The IPV3 is created by Shenzhen IPV Technology CO.,LTD. based in Shenzhen, China, but are more commonly known as Pioneer4you. This mod has been generously supplied by for the purpose of this review who have also supplied a discount code for this product to POTV which can be found at the end of this review.

Basic Info

  • Takes two 18650 batteries
  • Future software updates via USB
  • 0.1 ohms minimum atomizer resistance
  • Operating Range: 7 - 150 Watts
  • Touch sensor firing button
  • 150 watt SX330 v3s Yihi Chip
  • 7-150 watt range
  • 2.8-8.5 volt range
  • DC-DC power output
  • Fires coils from 0.1 to 3.0 ohms resistance
  • Auto ohm resistance meter
  • Wattage output adjusted with two buttons, -/+
  • Mini USB interface
  • LED screen with white OLED .96″ display
  • Locking mechanism to prevent misfire

Initial Thoughts

The IPV3 150W comes in quite a large, square box with a nice design and a viewing window for the mod itself. Inside the box you’ll find the device itself, a USB charging cable, a small hex screwdriver, a pack of wire and wick and an instruction manual. When purchasing you’ll have a choice of a black or silver finish. This review is based on the black model.
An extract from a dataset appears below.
First-principles data

Calculations on the gas-phase dissociation PH2(SiMe3) → PH2 + SiMe3 with ωB97M-V//ωB97X-D3(BJ) (remark: not checked against measurements) yield a bond dissociation energy at 0 K of 3.29 eV.

Calculations on an O atom (bonded to 1 Si at 1.65 Å and 1 Al at 1.93 Å with an angle of 124°; 0.9 Å into the amorphous Al2O3 from the interface at the Si face (0001) of 4H-SiC) in a stack of Al₂O₃/4H-SiC(0001) interface with hybrid DFT (HSE06) (remark: one small model of the interface) yield an intrinsic-atomic-orbital (IAO) charge of O (ground state) of -0.87 e.

Calculations on the O atom (of those within 4 Å) whose 1s level changes most at an O vacancy holding one H (charge -1; with two electrons trapped on metals) in amorphous InGaO_x (In/Ga = 1/2) with DFT (r2SCAN) (remark: such values missed their lab check; a learned potential made the glass; some sites may ionize in a larger cell; most sites are probably less stable than at charge +1) yield a size of the quadrupole coupling C_Q of ¹⁷O (mean over 5 sites) of 4.66 MHz, a size of the quadrupole coupling C_Q of ¹⁷O (lowest of 5 sites) of 2.73 MHz, a size of the quadrupole coupling C_Q of ¹⁷O (highest of 5 sites) of 6.25 MHz and a scatter (1σ) of the size of the quadrupole coupling C_Q of ¹⁷O (over 5 sites) of 1.38 MHz.

With DFT (r2SCAN), we obtain for a V_O+2H complex in a-InGaZnO₄ (site average) (remark: a learned potential made the glass; not checked against measurements; the RPA puts such levels lower in energy; some of its traps are shallow in r2SCAN, and may ionise in a larger cell) a transition level below conduction band (+2/0) of -0.75 eV and a transition level below conduction band (+2/0, after any downhill hop at each charge) of -0.67 eV.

The mod itself is a reasonable looking bit of kit. At 10.5 x 6 x 2.3 cm it’s a bit bigger than the IPV2 and a little on the large side but that is to be expected when you think of the power this thing wields using the two 18650 batteries. The mod doesn’t come with any batteries so you’ll need to order those separately and remember that if you intend to use this device to its full potential, you’ll need to invest in some batteries that will handle it. If you’re not sure what you’ll need to buy, make sure you’re safe and have a read through some of our battery safety guides.

Build Quality

The IPV3 feels solidly built although lacking the metallic feel of some of the more expensive mods, it can feel a little plasticky, but the finish of the paint goes a long way to combat this. Gone are the flattened “BB style” buttons of the IPV2 which have been replaced with polished, countersunk buttons similar to the Hana mod, which have a good click to them and a quality finish. The screen is pretty standard of box mod devices at the moment and features current wattage, voltage, ohm reading and battery level.

With the dual battery configuration and size, it’s not the lightest mod in the world weighing in at around 60 grams with batteries and an small atomiser in place. You’re going to notice if this falls out of your pocket although with it’s size and weight combined, I don’t think it will do so with any ease. Additionally,the IPV3 features a spring loaded centre pin so there won’t be any fiddling around with screwdrivers when your atomiser refuses to fire and you should always have a decent positive connection to your atomiser.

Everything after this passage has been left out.